Walter Whitman (May 31, 1819 in West Hills, Long Island, New York - March 26, 1892 in Camden, New Jersey) was an American poet, essayist and journalist, now considered to be one of the founders of modern American poetry. His most famous work is the poetry collection Leaves of Grass, which he wrote in free verse.
Whitman was the prototype of the American self-made man. He started as an office boy in a law firm, worked a while as a printer, then as a village school teacher, founded several magazines, built houses, and meanwhile continued working on his magnum opus, Leaves of Grass. Whitman never married, never left America, never sought after wealth and property, did not belong to any club, preferred the company of ordinary people and was always optimistic and cheerful. People who knew him well described him as slow moving, tolerant, democratic, responsive, and generous to everyone.
Leaves of Grass
Whitman's best known work is Leaves of Grass. He continued editing and working on it until his death.

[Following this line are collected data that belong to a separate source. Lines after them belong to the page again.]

Relaxed structures: I4/mmm MoSi2(001) on I-42d SiO2(110)

5 cells of MoSi2(001) on 2 of SiO2(110), with [2-10] along [1-10]; the film is strained by +2.1% and −3.4% in the plane and +0.7% along its normal. The learned potential PET-MAD placed the film on the substrate, for up to three pairs of terminations. DFT then relaxed up to 6 Å on each side of the interface, with the rest of the substrate held and the rest of the film rigid, and the same atoms of each slab alone.

The interface (15 Mo, 44 O and 52 Si atoms), relaxed in r2SCAN+rVV10:
111
Lattice="4.7502 5.0174 0 -5.2997 5.0174 0 0 0 44.8" pbc="T T F"
O 0.726 2.079 7.26
O 0.452 7.096 7.26
Si 1.906 2.477 8.115
Si 1.631 7.495 8.115
O -2.53 3.944 8.394
O 2.495 3.944 8.394
O -2.566 6.505 9.082
O 2.459 6.505 9.082
Si -2.771 4.988 9.605
Si 2.254 4.988 9.605
O -4.275 4.742 10.136
O 0.75 4.742 10.136
O -1.76 4.736 10.832
O 3.265 4.736 10.832
Si -5.288 5.017 11.358
Si -0.263 5.017 11.358
O 0.188 1.528 11.846
O -0.087 6.546 11.846
O 0.05 4.034 12.597
O -0.225 9.051 12.597
Si -0.137 2.509 13.088
Si -0.412 7.526 13.088
O -1.65 2.238 13.579
O -1.925 7.256 13.579
O 0.863 2.238 14.325
O 0.588 7.256 14.325
Si -2.65 2.509 14.815
Si 2.375 2.509 14.815
O -2.462 4.034 15.306
O 2.563 4.034 15.306
O -2.6 6.543 16.052
O 2.425 6.543 16.052
Si -2.787 5.017 16.543
Si 2.238 5.017 16.543
O -4.3 4.747 17.034
O 0.725 4.747 17.034
O -1.787 4.747 17.779
O 3.238 4.747 17.779
Si 0 0 18.27
Si -0.275 5.017 18.27
O 0.188 1.525 18.761
O -0.087 6.543 18.761
O 0.05 4.034 19.507
O -0.225 9.051 19.507
Si -0.137 2.509 19.997
Si -0.412 7.526 19.997
O -1.622 2.103 20.496
O -1.947 7.4 20.482
O 0.56 7.121 21.207
O 0.876 2.347 21.261
Si 2.065 7.452 21.667
Si 2.395 2.588 21.767
O -2.605 4.029 21.9
O 2.611 4.038 22.466
O -2.504 6.502 22.866
O 2.337 6.596 23.007
Si -2.374 4.941 23.202
O -0.899 4.561 23.735
Si 2.597 5.136 23.659
O -3.504 4.576 24.295
O 4.015 5.261 24.438
O 1.46 4.754 24.765
Si -0.143 4.736 25.159
Si -4.606 5.325 25.213
O 1.231 1.85 25.554
O -0.499 6.262 25.692
Si -1.197 3.554 27.051
Si 1.521 2.257 27.173
Si -4.57 4.394 27.317
Si -0.535 6.463 27.333
Si 2.526 5.419 27.436
Mo -2.526 5.412 28.55
Mo -0.355 1.443 28.584
Mo 0.611 4.385 28.569
Mo 1.395 7.488 28.589
Mo -1.719 8.386 28.585
Si -1.388 3.436 29.82
Si -4.509 4.425 29.838
Si 1.63 2.39 29.852
Si 2.491 5.427 29.885
Si -0.54 6.427 29.852
Si -0.301 1.417 31.186
Si 0.538 4.417 31.181
Si -2.528 5.426 31.172
Si 1.381 7.446 31.164
Si -1.685 8.425 31.168
Mo 1.656 2.415 32.474
Mo -1.414 3.418 32.474
Mo -4.484 4.421 32.474
Mo 2.496 5.425 32.474
Mo -0.574 6.429 32.474
Si -0.299 1.412 33.755
Si 0.541 4.422 33.755
Si -2.529 5.426 33.755
Si 1.381 7.433 33.755
Si -1.689 8.436 33.755
Si 1.656 2.415 35.064
Si -1.414 3.419 35.064
Si -4.484 4.422 35.064
Si 2.496 5.426 35.064
Si -0.574 6.429 35.064
Mo -0.299 1.411 36.316
Mo 0.541 4.422 36.316
Mo -2.529 5.425 36.316
Mo 1.381 7.432 36.316
Mo -1.689 8.436 36.316
Si 1.657 2.416 37.575
Si -1.413 3.42 37.575
Si -4.483 4.423 37.575
Si 2.497 5.427 37.575
Si -0.573 6.43 37.575

The strained slab of I4/mmm MoSi2(001) alone (15 Mo and 30 Si atoms), relaxed in r2SCAN+rVV10:
45
Lattice="4.7502 5.0174 0 -5.2997 5.0174 0 0 0 24" pbc="T T F"
Si 1.624 2.439 6.887
Si -1.446 3.443 6.887
Si -4.516 4.446 6.887
Si 2.464 5.45 6.887
Si -0.605 6.453 6.887
Mo -0.331 1.436 8.098
Mo 0.509 4.446 8.098
Mo -2.56 5.45 8.098
Mo 1.35 7.457 8.098
Mo -1.72 8.46 8.098
Si 1.624 2.439 9.391
Si -1.445 3.442 9.391
Si -4.515 4.446 9.391
Si 2.465 5.45 9.391
Si -0.605 6.453 9.391
Si -0.33 1.435 10.704
Si 0.51 4.446 10.704
Si -2.56 5.449 10.704
Si 1.35 7.456 10.704
Si -1.72 8.46 10.704
Mo 1.625 2.438 12.002
Mo -1.445 3.442 12.002
Mo -4.515 4.445 12.002
Mo 2.465 5.449 12.002
Mo -0.605 6.452 12.002
Si -0.33 1.436 13.282
Si 0.51 4.446 13.282
Si -2.56 5.449 13.282
Si 1.35 7.457 13.282
Si -1.72 8.46 13.282
Si 1.625 2.439 14.591
Si -1.445 3.443 14.591
Si -4.514 4.446 14.591
Si 2.465 5.45 14.591
Si -0.604 6.453 14.591
Mo -0.33 1.435 15.844
Mo 0.51 4.445 15.844
Mo -2.56 5.449 15.844
Mo 1.35 7.456 15.844
Mo -1.72 8.459 15.844
Si 1.626 2.44 17.102
Si -1.444 3.444 17.102
Si -4.514 4.447 17.102
Si 2.466 5.451 17.102
Si -0.604 6.454 17.102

This masterpiece of American literature is still considered his most personal and political work. A group of those poems about the Civil War is sometimes published separately under the title Drum-Taps. The first edition was self-published and received only moderate attention from the public. In several poems Whitman glorifies the human body in a very innovative style, and this did not exactly fit in with the Victorian ethics of the time. Despite its revolutionary content subsequent editions failed to get noticed in the United States. Outside the U.S.A. the reception was much better, especially in France, where Whitman's humanism influenced the naturalist literary movement. By 1865, Leaves of Grass had made Whitman famous and was now accepted by a major publishing house.